Explore the network species (W) and how Invert, Turbo, and Sim Speed reveal the simulation's history.

Key Concepts

  • The W species accumulates a persistent map of past growth
  • Invert toggle switches between active fronts and network history
  • Sim Speed controls how quickly the network fades

Steps

  1. Grow the network: Set moderate Feed Rate and Kill Rate to produce active patterns. Let the simulation run for several seconds to build up network history.
  2. Reveal the web: Toggle Invert (Switch 10) to On. The display now emphasizes W: the persistent strand network rather than the active growth fronts. The luminous web shows everywhere growth has been.
  3. Tune persistence: Adjust Sim Speed (Knob 6). At low values, the network persists for a long time, building up a dense historical map. At high values, the network fades quickly, showing only recent growth.
  4. Photographic negative: Enable Turbo (Switch 11). All three species invert: dark background becomes bright, bright patterns become dark. Combined with different Color Map palettes, this produces dramatic visual shifts.
  5. Palette exploration: Sweep Color Map (Knob 5) through all eight palettes while in Web mode with Turbo enabled.

Settings

ControlValue
Feed Rate~40%
Kill Rate~55%
Diffusion50%
Seed Thresh~50%
Color Map~60% (Cyan)
Sim Speed~30%
FreezeOff
Seed ModeCont.
PatternSpots
InvertOn
TurboOn
Mix100%

Glossary

  • Activator: The fast-diffusing species (U) in the Gray-Scott system that drives the expanding growth front.

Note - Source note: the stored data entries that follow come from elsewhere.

DFT results

DFT-r2SCAN run on Ni3C in Pnma, +2.4% uniaxial strain along [001] finished: density of states within about 0.4 eV of the Fermi level = 0.657 states/eV per atom, energy relative to the unstrained cell = 3.442 meV/atom, uniaxial stress, positive in tension = 5.184 GPa
DFT-PBEsol run on ZnIn2Se4 in Aem2 finished: formation energy = -0.56 eV per atom
DFT-PBEsol run on HfTiO4 in I-4m2, +1% uniaxial strain along [001] finished: mean transverse strain = -0.305 %
GFN1-xTB (tight binding) run on CuAu-ordered GaAlAs2, -3% uniaxial strain along [100] finished: volume = 22.5 Å³ per atom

Within r2SCAN, tetragonal Fe2SrC2 (I4/mmm) is found to have a computed band-gap energy of 0.00 eV.
Within QSGW, B1 MgTe (1 GPa) is found to have a computed band-gap energy of 1.66 eV. When MgTe (F-43m) at ambient pressure is measured, the band gap is 3.5 eV (quoted in the Experimental column of Table 1).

[r2SCAN+rVV10] orthorhombic Ca₂SnO₄ (010)/tetragonal CuInSe₂ (101) interface: work of separation = 0.838 J/m², shortest distance across = 1.89 Å, interface dipole = -2.13 eV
Computed values

Compound  System  Functional  Remark  Result
a-SiO2 (4.1 Si-CH3/nm²)  C atom (in C4F5; bonded to 3 C) of reacted hexafluorobutadiene (split into C5H3F5 (with CH3 from the slab, with no bond to the surface) and F (on Si)), θ = 0.69 nm⁻²  r²SCAN ΔSCF on r²SCAN+rVV10 geometries  not checked against measurements; one small patch, and a learned potential made the glass; other products may be lower  core-level C 1s binding-energy shift (relative to C bonded to 2 C and F in gaseous C4F6) -2.71 eV; initial-state part of the C 1s shift (relative to C bonded to 2 C and F in gaseous C4F6) -1.74 eV; final-state (screening) part of the C 1s shift (relative to C bonded to 2 C and F in gaseous C4F6) -0.97 eV
bare (0001)-oriented cobalt surface  C atom (in C3H7ClSi; bonded to 2 H, C and Si) of reacted Si(nPr)Cl3 (split into C3H7ClSi (on Co) and 2 × Cl (on Co)), θ = 1.19 nm⁻²  RPBE ΔSCF on r²SCAN+rVV10 geometries  not checked against measurements; other products may be lower  core-level C 1s binding-energy shift (relative to C bonded to 2 H, C and Si in gaseous Si(nPr)Cl3, after adding the adsorbate-free surface's work function) -1.86 eV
Formula & Space group & Method & Elastic modulus c$_{11}$ [GPa] & Elastic modulus c$_{12}$ [GPa] & Elastic modulus c$_{13}$ [GPa] & Elastic modulus c$_{33}$ [GPa] & Elastic modulus c$_{44}$ [GPa] & Elastic modulus c$_{66}$ [GPa] \\
\hline
YFe$_{2}$Si$_{2}$B & P4/mmm & r2SCAN meta-GGA & 309 & 86.4 & 54.1 & 317 & 89.2 & 33.7 \\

Task: estimate the r2SCAN+rVV10 result for NMe3 adsorbed on amorphous SiO2 with 4.1 Si-CH3 per nm² (molecular adsorbate, areal density 0.69 nm⁻²) (remark: one small patch, and a learned potential made the glass).
Answer: shortest nonbonded distance from adsorbate N to surface H 2.32 Å

Q: What does LC-ωPBE-D3(BJ)/SMD//B3LYP-D4 give for Si–Si bond cleavage by aqueous OH⁻ at the (100)-like SiHF-Si edge site of the H-terminated Si10 cage cluster (with 3 extra explicit water molecules and 1 M etchant, via an associative route) (remark: this method missed its lab check)?
A: The Gibbs energy of the reactant complex relative to the separated reactants (25 °C) is 44.2 kJ/mol, the Gibbs energy of the first intermediate relative to the separated reactants (adduct, 25 °C) is -16.2 kJ/mol, the Gibbs energy of the second intermediate relative to the separated reactants (with the bond broken and a new group on the center, 25 °C) is -0.8 kJ/mol, the Gibbs energy of the third transition state relative to the separated reactants (H transfer, 25 °C) is 7.8 kJ/mol and the Gibbs energy of the product complex relative to the separated reactants (25 °C) is -84.4 kJ/mol.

  • Diffusion: The spatial spreading of a chemical species to neighboring pixels, creating spatial coupling in the simulation.

  • Feed Rate: The Gray-Scott parameter F that controls how quickly the activator is replenished from a background reservoir.

  • Gray-Scott Model: A two-species reaction-diffusion system producing self-organizing patterns from the interaction of an activator and inhibitor.

  • Inhibitor: The slower-diffusing species (V) that depletes resources behind the activator front, creating pattern boundaries.

  • Kill Rate: The Gray-Scott parameter k that controls how quickly the inhibitor drains away.

  • Laplacian: A spatial operator measuring how a value at a point differs from its neighbors; drives diffusion in the simulation.

  • LFSR: Linear Feedback Shift Register; a digital noise source used for autonomous sparse seeding of the simulation.

  • Network Species: The third species (W) unique to Mycelium: a persistent accumulator tracking where growth has occurred.

  • Reaction-Diffusion: A class of mathematical systems where interacting chemicals diffuse at different rates, producing self-organizing spatial patterns.

  • Seeding: Injecting inhibitor at specific pixels to initiate local reaction-diffusion events, controlled by input video luminance or LFSR noise.

  • Turing Instability: The mechanism by which different diffusion rates between activator and inhibitor amplify small fluctuations into stable spatial patterns.